Where do the Meh Middle companies go?

Those meh middle companies do not go gentle into that good night as Dylan Thomas said. It’s more like they fade away. Their inventory is sold one day and like an old, sad Blockbuster store, they turn into a place that sells Bundt cakes. Maybe there are a couple of employees in the back, working to clean the place up. Maybe there’s just a guy with a shopping cart taking the used laptops out to the trunk of his SUV, hoping to sell them on eBay. And make a few bucks.

Nobody writes about the Meh Middle guys

Can you imagine a movie or novel about the meh middle guys? It would be like one of those performance art pieces where you watch someone sleep for eight hours. Chris Burden and Andy Warhol both actually did that, but that’s a story for another day. I’m not sure that with social media, people have the capacity to watch someone sleep for very long. We can’t stand to be bored for very long, can we? Even ten minutes of watching would be too much! Personally, I’m a big fan of learning from failure. You might like What Happens When You Focus on Failure and Creativity?
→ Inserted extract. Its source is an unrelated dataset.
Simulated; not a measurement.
{"formula": "Na2Ba2UO2S4", "space_group": "P-1", "property": "band gap", "method": {"name": "HSE06, without phonons or spin–orbit coupling, but for the values that name the coupling", "program": "dft", "known_error": "In our three tests on gaps that end in an empty f level, HSE06 without spin–orbit coupling lay 0 to 1.1 eV above the measured optical gap."}, "notes": ["The change that spin–orbit coupling makes to the gap is from HSE06 made self-consistent with it.", "Coordinates of k are in the reciprocal axes of the conventional cell."], "structure": {"cell": {"a": 6.394, "b": 6.744, "c": 6.793, "alpha": 81.21, "beta": 67.13, "gamma": 72.77}, "sites": [["Na", "2i", 0.1291, 0.4063, 0.2104], ["Ba", "2i", 0.4187, 0.8095, 0.3247], ["U", "1a", 0, 0, 0], ["O", "2i", 0.2353, 0.0845, 0.0445], ["S", "2i", 0.1016, 0.1988, 0.6177], ["S", "2i", 0.319, 0.6576, 0.8196]], "relaxed_in": "r²SCAN", "starting_structure": "a measured one from the Crystallography Open Database"}, "values": {"band_gap_eV": 2.56, "gap_type": "indirect", "valence_top_at": "zone-boundary point k = (0, 0.5, 0)", "conduction_bottom_at": "zone-boundary point k = (0, 0.5, 0.5)", "least_direct_gap_eV": 2.63, "least_direct_gap_at": "zone-boundary point k = (0, 0.5, 0)", "band_gap_with_spin_orbit_eV": 2.39, "gap_type_with_spin_orbit": "direct, or nearly so", "least_direct_gap_with_spin_orbit_eV": 2.39}, "ground_state": {"method": "r²SCAN", "program": "dft", "energy_above_hull_meV_per_atom": 0, "band_gap_eV": 1.43, "band_gap_with_spin_orbit_eV": 1.36, "magnetic_order": "none"}, "run_times": {"this_property": ["HSE06 single point with band energies (11 atoms, 75 k-points, bands at 9 k-points): 2.3 min on 32 vCPUs (AMD EPYC).", "HSE06 single point with band energies (11 atoms, 18 k-points, bands at 2 k-points): 43 s on 16 vCPUs (AMD EPYC).", "HSE06+SOC single point with band energies (11 atoms, 18 k-points, bands at 2 k-points): 4.8 min on 16 vCPUs (AMD EPYC).", "Together these used 2.7 vCPU-hours."]}}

Not minnows, but not whales

As Shira Ovide says these meh middlers are not minnows. But they’re not whales either. They’re sort of like those child actors that you remember every once in a while in the shower. But where are they now? Luckily we have Google to help us remember and unearth photos of what they’ve been doing. We may not always have an accurate record of the companies that slide into oblivion, however. Is it too painful to focus on the startups that are neither dramatic successes or crazy failures?

Why should we care?

Like the dramatic failures, there’s gold to discover in the Meh Middle. If we forget what happened, we could repeat history. Because there were moments where something wonderful and good could have happened. And sometimes those in-betweeners turn things around and become glowing successes. Wouldn’t it be worthwhile to have a record of those companies, what went wrong, and what could have been?